Filtered query vs using filter outside ?

classic Classic list List threaded Threaded
3 messages Options
Reply | Threaded
Open this post in threaded view
|

Filtered query vs using filter outside ?

bcoder
What is the difference between these two:

Case 1:
{
    "query": {
        "filtered": {
            "filter": {
                "prefix": {
                    "name": "blah"
                }
            },
            "query": {
                "term": {
                    "dept": "engineering"
                }
            }
        }
    }
}

AND,
Case 2:
{
    "query": {
        "term": {
            "dept": "engineering"
        }
    },
    "filter": {
        "prefix": {
            "name": "blah"
        }
    }
}

i..e, is there a difference if I put the filter and query together
inside a "filtered" query, OR, if i put them separately like Case 2
(i.e., a "query", and a "filter"). Are there any performance gains in
either of the two ?

Note: In my case I also want to get facets on a particular field, and
use exactly same filters (as my query) for facets as well (does that
make either of the two cases more desirable). Currently I am doing
something like this:

{
    "query": {
        "term": {
            "dept": "engineering"
        }
    },
    "filter": {
        "prefix": {
            "name": "blah"
        }
    }
    facets": {
        "type_facet": {
            "terms": {
                "field": "type",
                "size": 100
            },
            "facet_filter": {
                // Basically I repeat the exact same filter (at top
level) here as well.
                "prefix": {
                    "name": "blah"
                }
            }
        }
    }
}

Is this the optimal way to do it ? Is there a better way then to
repeat the filter at N+1 places in query for N facets, i.e., 1 for top-
level query and N for facet_filter for each facet. Will using
'filtered" help me somehow in performance ?

Thanks in advance!
Reply | Threaded
Open this post in threaded view
|

Re: Filtered query vs using filter outside ?

kimchy
Administrator
Its explained here: http://www.elasticsearch.org/guide/reference/api/search/filter.html. The idea of the search filter is the filter documents from the result, but not affect the facets. Facets run on the "query" element, further filtered with an optional facet_filter.

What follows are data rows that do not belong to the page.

Simulation summary

1. MnIrB2P2 [P1]: PET-OMat-S (machine-learned potential) (remark: doubtful) volume per atom 11.3 Å^3/atom
2. InGaPSb [No. 25], biaxially strained by -1.6% in the (001) plane: CHGNet 0.3.0 (machine-learned potential) (remark: doubtful: it relaxed to a cell whose proportions differ from the given one's by over 8%) volume per atom 27.1 Å^3/atom
3. VTiSSe3 [Pm]: PBE+D3(BJ) volume per atom 19.0 Å^3/atom
4. PbCaZrNbO6 [No. 216]: SevenNet-l3i5 (machine-learned potential) volume per atom 14.1 Å^3/atom
5. Ga2AlBP4 [Pm]: MACE-MPA-0 (machine-learned potential) volume per atom 18.6 Å^3/atom
6. monoclinic barium bismuthate [No. 12], -0.5% axial strain in the [010] direction: r2SCAN volume per atom 16.5 Å^3/atom [lab value: unstrained BaBiO3 (C2/m): volume = 16.42 Å³/atom (diffraction)]
7. PtNiGeSi [Pmn21]: MACE-MPA-0 (machine-learned potential) volume per atom 14.6 Å^3/atom
8. In4Ga3As7 [R3m], R3m order with 29% unlike pairs: PET-OMAD-S+D3(BJ) (machine-learned potential) volume per atom 25.1 Å^3/atom
9. In2GaPAs2 [No. 44], biaxially strained by +1.5% in the (100) plane: PBE volume per atom 27.1 Å^3/atom
10. α-germanium telluride [No. 160], biaxially strained by +1.5% in the (0001) plane: LDA volume per atom 25.8 Å^3/atom [lab value: unstrained GeTe (Fm-3m): volume = 27.16 Å³/atom (diffraction)]
11. LiZnF3 [No. 221]: PBE volume per atom 9.6 Å^3/atom
12. alpha-TiNBr [Pmmn], -1.5% biaxial strain in the (001) plane: PET-OMAD-S+D3(BJ) (machine-learned potential) volume per atom 16.7 Å^3/atom [lab value: unstrained TiNBr (Pmmn): volume = 18.26 Å³/atom (diffraction)]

In your case, if you place the filter in a filtered query within the "query" element, "everything" will be filtered by it, facets and hits.

On Thu, May 3, 2012 at 9:33 PM, bcoder <[hidden email]> wrote:
What is the difference between these two:

Case 1:
{
   "query": {
       "filtered": {
           "filter": {
               "prefix": {
                   "name": "blah"
               }
           },
           "query": {
               "term": {
                   "dept": "engineering"
               }
           }
       }
   }
}

AND,
Case 2:
{
   "query": {
       "term": {
           "dept": "engineering"
       }
   },
   "filter": {
       "prefix": {
           "name": "blah"
       }
   }
}

i..e, is there a difference if I put the filter and query together
inside a "filtered" query, OR, if i put them separately like Case 2
(i.e., a "query", and a "filter"). Are there any performance gains in
either of the two ?

Note: In my case I also want to get facets on a particular field, and
use exactly same filters (as my query) for facets as well (does that
make either of the two cases more desirable). Currently I am doing
something like this:

{
   "query": {
       "term": {
           "dept": "engineering"
       }
   },
   "filter": {
       "prefix": {
           "name": "blah"
       }
   }
   facets": {
       "type_facet": {
           "terms": {
               "field": "type",
               "size": 100
           },
           "facet_filter": {
               // Basically I repeat the exact same filter (at top
level) here as well.
               "prefix": {
                   "name": "blah"
               }
           }
       }
   }
}

Is this the optimal way to do it ? Is there a better way then to
repeat the filter at N+1 places in query for N facets, i.e., 1 for top-
level query and N for facet_filter for each facet. Will using
'filtered" help me somehow in performance ?

Thanks in advance!

Reply | Threaded
Open this post in threaded view
|

Re: Filtered query vs using filter outside ?

bcoder
Thanks a lot! :)

On May 4, 6:37 am, Shay Banon <[hidden email]> wrote:

> Its explained here:http://www.elasticsearch.org/guide/reference/api/search/filter.html. The
> idea of the search filter is the filter documents from the result, but not
> affect the facets. Facets run on the "query" element, further filtered with
> an optional facet_filter.
>
> In your case, if you place the filter in a filtered query within the
> "query" element, "everything" will be filtered by it, facets and hits.
>
>
>
>
>
>
>
> On Thu, May 3, 2012 at 9:33 PM, bcoder <[hidden email]> wrote:
> > What is the difference between these two:
>
> > Case 1:
> > {
> >    "query": {
> >        "filtered": {
> >            "filter": {
> >                "prefix": {
> >                    "name": "blah"
> >                }
> >            },
> >            "query": {
> >                "term": {
> >                    "dept": "engineering"
> >                }
> >            }
> >        }
> >    }
> > }
>
> > AND,
> > Case 2:
> > {
> >    "query": {
> >        "term": {
> >            "dept": "engineering"
> >        }
> >    },
> >    "filter": {
> >        "prefix": {
> >            "name": "blah"
> >        }
> >    }
> > }
>
> > i..e, is there a difference if I put the filter and query together
> > inside a "filtered" query, OR, if i put them separately like Case 2
> > (i.e., a "query", and a "filter"). Are there any performance gains in
> > either of the two ?
>
> > Note: In my case I also want to get facets on a particular field, and
> > use exactly same filters (as my query) for facets as well (does that
> > make either of the two cases more desirable). Currently I am doing
> > something like this:
>
> > {
> >    "query": {
> >        "term": {
> >            "dept": "engineering"
> >        }
> >    },
> >    "filter": {
> >        "prefix": {
> >            "name": "blah"
> >        }
> >    }
> >    facets": {
> >        "type_facet": {
> >            "terms": {
> >                "field": "type",
> >                "size": 100
> >            },
> >            "facet_filter": {
> >                // Basically I repeat the exact same filter (at top
> > level) here as well.
> >                "prefix": {
> >                    "name": "blah"
> >                }
> >            }
> >        }
> >    }
> > }
>
> > Is this the optimal way to do it ? Is there a better way then to
> > repeat the filter at N+1 places in query for N facets, i.e., 1 for top-
> > level query and N for facet_filter for each facet. Will using
> > 'filtered" help me somehow in performance ?
>
> > Thanks in advance!